In company with 350+ employees. 100 of them in pro...
# general
m
In company with 350+ employees. 100 of them in product&tech. Been looking a long time for developer platforms, hearing about thoughtworks putting dev platforms on "adopt". Still cannot get my around developing our own "platform", it just seems so much work. We do have some sort of structure. A "landing zone" script invoked pr team which creates two azure subscriptions with some basic resources, access groups, service principals, service connections, azdevops project ++. Also considering adding observability components and policies into this script. I guess that's our "platform". Script can be re-invoked if extended with more components. Teams use terraform for provisioning infrastructure. We have our own modules that should simplify their job
Answering in thread to @Lennard Berger : Yes we have looked into K8 but havent jumped on it. Yet. At the moment we mostly use App Services. Now Azure Container Apps will also give you a fine way of deploying containers without maintaining your own K8.

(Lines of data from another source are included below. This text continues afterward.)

{"formula": "SrMgO2", "sg": "Cmcm", "case": "Mg on Sr's site", "xc": "ML-r2SCAN with HSE06 band edges", "remark": "further charges may be stable", "ε(0/+) − E_v [eV]": 0.75}
{"formula": "orthorhombic Ba2 Ga1 Te5 Y1", "sg": "Cmc2_1, #36", "case": "fluorine-on-tellurium substitution (F_Te)", "xc": "ML-hybrid DFT (HSE06)", "remark": "further charges may be stable", "ε(0/+) − E_v [eV]": 1.07}
{"formula": "monoclinic strontium pyrovanadate", "sg": "P2_1/c, #14", "case": "missing oxygen atom (Va_O)", "xc": "ML-hybrid DFT (HSE06)", "remark": "further charges may be stable", "ε(0/+) − E_v [eV]": 4.27}
{"formula": "beta-calcium tetraborate", "case": "carbon-on-oxygen substitution (C_O)", "xc": "ML-r2SCAN with HSE06 band edges", "remark": "further charges may be stable", "ε(0/+) − E_v [eV]": 2.29}
{"formula": "orthorhombic germanium dioxide", "sg": "Pbcn, #60", "case": "gallium-on-germanium substitution (Ga_Ge)", "xc": "ML-hybrid DFT (HSE06)", "remark": "further charges may be stable", "ε(0/+) − E_v [eV]": 0.18}
{"formula": "tetragonal calcium molybdate", "sg": "I4_1/a, #88", "case": "barium-on-calcium substitution (Ba_Ca)", "xc": "ML-r2SCAN with HSE06 band edges", "remark": "further charges may be stable", "ε(0/+) − E_v [eV]": 0.91}
{"formula": "Al2SbAs", "sg": "I-42d", "case": "Sb on Al's site", "xc": "ML-DD-RSH-CAM", "remark": "further charges may be stable", "ε(0/+) − E_v [eV]": 1.18}
{"formula": "Cu2ZnSnS4", "sg": "I-42m", "case": "Sn on Zn's site", "xc": "ML-hybrid DFT (HSE06)", "remark": "further charges may be stable", "ε(0/+) − E_v [eV]": 0.69}
{"formula": "orthorhombic Mg1 S3 Zn2", "sg": "Imm2, #44", "case": "gadolinium-on-zinc substitution (Gd_Zn)", "xc": "ML-hybrid DFT (HSE06)", "remark": "further charges may be stable; 4f levels left out", "ε(0/+) − E_v [eV]": 3.55}
{"formula": "trigonal B1 Li1 Mg1 N3 Y1", "sg": "P3m1, #156", "case": "sulfur-on-nitrogen substitution (S_N)", "xc": "ML-hybrid DFT (HSE06)", "remark": "further charges may be stable", "ε(0/+) − E_v [eV]": 3.01}
{"formula": "rhombohedral Cd1 N3 O6 Tl1", "sg": "R3, #146", "case": "indium-on-cadmium substitution (In_Cd)", "xc": "ML-r2SCAN with HSE06 band edges", "remark": "further charges may be stable", "ε(0/+) − E_v [eV]": 2.61}
{"formula": "cubic dibarium silicide", "sg": "Fm-3m, #225", "case": "phosphorus-on-silicon substitution (P_Si)", "xc": "ML-hybrid DFT (HSE06)", "remark": "further charges may be stable", "ε(0/+) − E_v [eV]": 0.39}
{"formula": "hexagonal Al3 C3 Sc1", "sg": "P6_3/mmc, #194", "case": "hydrogen in an interstitial position (H_i)", "xc": "ML-hybrid DFT (HSE06)", "remark": "further charges may be stable", "ε(0/+) − E_v [eV]": 0.73}
{"formula": "monoclinic O4 Pd1 Si1", "sg": "C2/m, #12", "case": "phosphorus-on-silicon substitution (P_Si)", "xc": "ML-hybrid DFT (HSE06)", "remark": "further charges may be stable", "ε(0/+) − E_v [eV]": 2.25}
{"formula": "AgZnInSe3", "sg": "Cm, #8", "case": "Dy dopant on an Ag site", "xc": "ML-r2SCAN+rVV10 with HSE06 band edges", "remark": "further charges may be stable; 4f levels left out", "ε(0/+) − E_v [eV]": 0.91}
{"formula": "cubic Mg4 S1 Se3", "sg": "Pm-3m, #221", "case": "fluorine-on-selenium substitution (F_Se)", "xc": "ML-r2SCAN+rVV10 with HSE06 band edges", "remark": "further charges may be stable", "ε(0/+) − E_v [eV]": 2.76}
{"formula": "tetragonal Ba1 Ca3 O5 Sr1", "sg": "I4/m, #87", "case": "strontium self-interstitial (Sr_i)", "xc": "ML-hybrid DFT (HSE06)", "remark": "further charges may be stable", "ε(0/+) − E_v [eV]": 4.48}
{"formula": "TeSO6", "sg": "P-1", "case": "F on S's site", "xc": "ML-r2SCAN with HSE06 band edges", "remark": "further charges may be stable", "ε(0/+) − E_v [eV]": 1.60}
{"formula": "tetragonal Al2 Ge1 Se1", "sg": "I-42d, #122", "case": "silicon-on-aluminum substitution (Si_Al)", "xc": "ML-hybrid DFT (HSE06)", "remark": "further charges may be stable", "ε(0/+) − E_v [eV]": 1.59}
{"formula": "orthorhombic distrontium silicide", "sg": "Pnma, #62", "case": "phosphorus-on-silicon substitution (P_Si)", "xc": "ML-DD-RSH-CAM", "remark": "further charges may be stable", "ε(0/+) − E_v [eV]": 0.79}
{"formula": "Cd3MnSe4", "sg": "P-43m", "case": "P on Mn's site", "xc": "ML-r2SCAN+rVV10 with HSE06 band edges", "remark": "further charges may be stable", "ε(0/+) − E_v [eV]": 1.53}
{"formula": "monoclinic Al4 O8 Ti1", "sg": "C2/m, #12", "case": "niobium-on-titanium substitution (Nb_Ti)", "xc": "ML-r2SCAN with HSE06 band edges", "remark": "further charges may be stable", "ε(0/+) − E_v [eV]": 3.28}
{"formula": "hexagonal O2 Sc2 Te1", "sg": "P6_3/mmc, #194", "case": "scandium self-interstitial (Sc_i)", "xc": "ML-hybrid DFT (HSE06)", "remark": "further charges may be stable", "ε(0/+) − E_v [eV]": 0.87}
{"formula": "tetragonal As1 Ba1 F1 Se1", "sg": "P4/nmm, #129", "case": "missing fluorine atom (v_F)", "xc": "ML-hybrid DFT (HSE06)", "remark": "further charges may be stable", "ε(0/+) − E_v [eV]": 0.81}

And.. I believe K8 is not the answer to everything. You would still need a lot of other components for a team. Identities, service connections, pipelines (azdevops), etc..
l
while that’s true, the standardisation of the platform has led to plenty of solutions for most of the things you have mentioned. it really more becomes a plug-and-play nowadays. a custom script to set up Azure subscriptions etc sounds cumbersome and fault-intolerant. At least from my experience with AWS, managed scripts can break apart at any time, and application recovery is a nightmare. None of these issues have ever occurred to us on K8, and we deploy for a fraction of the cost on bare-metal
m
The scripts are really just a pipeline with terraform code combined with a couple Az CLI commands The subscriptions are there for isolation purposes and an extra security layer I'm not against K8 at all, it could very well replace our current setup with app services, and some teams have already started. Then I would guess K8 and some initial work for creating namespace pr team would be the "platform".
l
indeed, there is not much more magic to it
n
I think it's worth digging some more on what problems are you running into today and what's the scale of your system. Are individual product teams operating their own services? Is there a central infra team that operates everything? Are you running into developer velocities issues? Overall I don't think the answer is black and white and there isn't an architecture you have to get to. It all comes down to ROI and bandwidth.
n
@Martin Helgesen What’s the problem you’re trying to solve?